Which mailing list address on the linux-kernel public inbox page about the TDX EPT violation handler patch is named as the public inbox?

*** Opening of SOURCE DOCUMENT ***

Re: [PATCH 3/7] KVM: TDX: Retry locally in TDX EPT violation handler on RET_PF_RETRY

public inbox for linux-kernel@vger.kernel.org
 help / color / mirror / Atom feed

From: Sean Christopherson <seanjc@google.com>
To: Yan Zhao <yan.y.zhao@intel.com>
Cc: pbonzini@redhat.com, kvm@vger.kernel.org,
	linux-kernel@vger.kernel.org,  rick.p.edgecombe@intel.com,
	kai.huang@intel.com, adrian.hunter@intel.com,
	 reinette.chatre@intel.com, xiaoyao.li@intel.com,
	tony.lindgren@intel.com,  binbin.wu@linux.intel.com,
	dmatlack@google.com, isaku.yamahata@intel.com,
	 isaku.yamahata@gmail.com
Subject: Re: [PATCH 3/7] KVM: TDX: Retry locally in TDX EPT violation handler on RET_PF_RETRY
Date: Fri, 24 Jan 2025 17:23:36 -0800	[thread overview]
Message-ID: <Z5Q9GNdCpSmuWSeZ@google.com> (raw)

*** Close of SOURCE DOCUMENT ***
*** Opening of DATA FOR REVIEW ***

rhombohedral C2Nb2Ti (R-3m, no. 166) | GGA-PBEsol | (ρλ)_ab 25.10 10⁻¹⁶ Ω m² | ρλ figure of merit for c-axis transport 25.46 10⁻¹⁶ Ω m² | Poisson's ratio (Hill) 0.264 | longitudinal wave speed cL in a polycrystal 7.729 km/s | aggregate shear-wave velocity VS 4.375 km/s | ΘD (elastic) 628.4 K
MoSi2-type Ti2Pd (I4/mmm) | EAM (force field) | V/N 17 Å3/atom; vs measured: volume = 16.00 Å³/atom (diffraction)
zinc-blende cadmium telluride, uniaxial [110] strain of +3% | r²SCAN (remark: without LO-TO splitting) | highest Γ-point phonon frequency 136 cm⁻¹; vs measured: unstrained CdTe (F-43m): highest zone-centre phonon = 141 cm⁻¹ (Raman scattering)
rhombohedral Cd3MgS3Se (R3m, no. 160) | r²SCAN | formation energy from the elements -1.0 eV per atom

*** Close of DATA FOR REVIEW ***
*** Opening of DATA FOR REVIEW ***

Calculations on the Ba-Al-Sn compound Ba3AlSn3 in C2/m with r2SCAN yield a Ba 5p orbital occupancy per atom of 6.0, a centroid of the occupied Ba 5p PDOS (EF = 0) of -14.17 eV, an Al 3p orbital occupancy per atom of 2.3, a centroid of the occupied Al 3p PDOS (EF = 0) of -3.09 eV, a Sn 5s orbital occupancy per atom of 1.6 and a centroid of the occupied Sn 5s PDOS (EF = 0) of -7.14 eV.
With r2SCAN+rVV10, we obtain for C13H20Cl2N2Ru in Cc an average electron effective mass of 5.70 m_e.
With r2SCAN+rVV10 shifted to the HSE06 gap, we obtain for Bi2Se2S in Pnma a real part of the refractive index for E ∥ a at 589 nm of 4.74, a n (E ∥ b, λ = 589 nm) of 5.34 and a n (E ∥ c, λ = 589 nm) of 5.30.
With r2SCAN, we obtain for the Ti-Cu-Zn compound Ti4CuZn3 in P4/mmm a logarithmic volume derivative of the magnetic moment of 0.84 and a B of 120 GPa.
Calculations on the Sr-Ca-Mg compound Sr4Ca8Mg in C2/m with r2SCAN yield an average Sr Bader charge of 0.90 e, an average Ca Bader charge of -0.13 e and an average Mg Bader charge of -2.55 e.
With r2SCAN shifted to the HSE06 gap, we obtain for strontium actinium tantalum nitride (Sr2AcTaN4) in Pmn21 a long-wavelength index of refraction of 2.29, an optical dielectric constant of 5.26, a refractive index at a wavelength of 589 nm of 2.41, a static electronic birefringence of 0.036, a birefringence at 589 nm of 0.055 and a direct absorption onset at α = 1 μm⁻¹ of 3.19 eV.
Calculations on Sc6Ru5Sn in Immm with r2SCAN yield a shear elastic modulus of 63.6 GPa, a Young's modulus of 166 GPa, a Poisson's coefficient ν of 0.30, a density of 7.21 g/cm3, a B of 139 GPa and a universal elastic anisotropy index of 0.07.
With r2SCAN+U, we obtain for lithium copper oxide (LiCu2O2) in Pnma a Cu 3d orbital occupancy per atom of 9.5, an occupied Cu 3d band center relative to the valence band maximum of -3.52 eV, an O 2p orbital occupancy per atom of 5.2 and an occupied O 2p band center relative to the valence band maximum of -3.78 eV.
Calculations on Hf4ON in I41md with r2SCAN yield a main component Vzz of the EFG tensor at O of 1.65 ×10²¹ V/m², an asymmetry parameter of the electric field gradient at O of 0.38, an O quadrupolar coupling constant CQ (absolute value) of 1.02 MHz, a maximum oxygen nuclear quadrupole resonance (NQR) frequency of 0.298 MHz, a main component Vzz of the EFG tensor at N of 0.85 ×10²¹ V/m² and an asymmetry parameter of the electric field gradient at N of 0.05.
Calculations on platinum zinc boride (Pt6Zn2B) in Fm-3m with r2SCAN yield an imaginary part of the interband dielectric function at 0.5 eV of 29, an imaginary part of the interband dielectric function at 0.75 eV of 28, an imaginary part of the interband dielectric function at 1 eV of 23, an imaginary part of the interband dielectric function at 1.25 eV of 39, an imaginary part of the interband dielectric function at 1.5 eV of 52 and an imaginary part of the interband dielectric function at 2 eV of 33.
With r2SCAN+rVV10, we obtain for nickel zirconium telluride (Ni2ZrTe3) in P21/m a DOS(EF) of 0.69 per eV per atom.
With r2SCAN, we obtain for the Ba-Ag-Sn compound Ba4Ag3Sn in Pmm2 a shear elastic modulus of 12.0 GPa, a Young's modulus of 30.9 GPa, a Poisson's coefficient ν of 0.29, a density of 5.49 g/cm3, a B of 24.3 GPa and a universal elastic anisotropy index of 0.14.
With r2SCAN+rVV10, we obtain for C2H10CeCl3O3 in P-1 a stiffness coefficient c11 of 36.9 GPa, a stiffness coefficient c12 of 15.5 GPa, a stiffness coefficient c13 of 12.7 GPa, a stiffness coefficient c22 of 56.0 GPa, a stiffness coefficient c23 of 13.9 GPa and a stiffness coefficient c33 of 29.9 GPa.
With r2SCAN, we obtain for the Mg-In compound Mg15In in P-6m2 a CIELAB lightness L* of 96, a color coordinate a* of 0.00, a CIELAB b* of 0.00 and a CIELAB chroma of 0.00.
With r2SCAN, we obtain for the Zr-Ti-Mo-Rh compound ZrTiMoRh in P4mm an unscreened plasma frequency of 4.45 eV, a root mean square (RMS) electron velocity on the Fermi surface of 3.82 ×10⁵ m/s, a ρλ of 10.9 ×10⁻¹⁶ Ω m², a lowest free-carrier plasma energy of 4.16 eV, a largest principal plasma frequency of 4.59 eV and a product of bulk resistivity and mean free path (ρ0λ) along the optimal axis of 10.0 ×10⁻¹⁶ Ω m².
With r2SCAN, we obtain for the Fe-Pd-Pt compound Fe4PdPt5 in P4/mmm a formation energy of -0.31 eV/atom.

*** Close of DATA FOR REVIEW ***

- **RESULT FOR THIS TASK**
linux-kernel@vger.kernel.org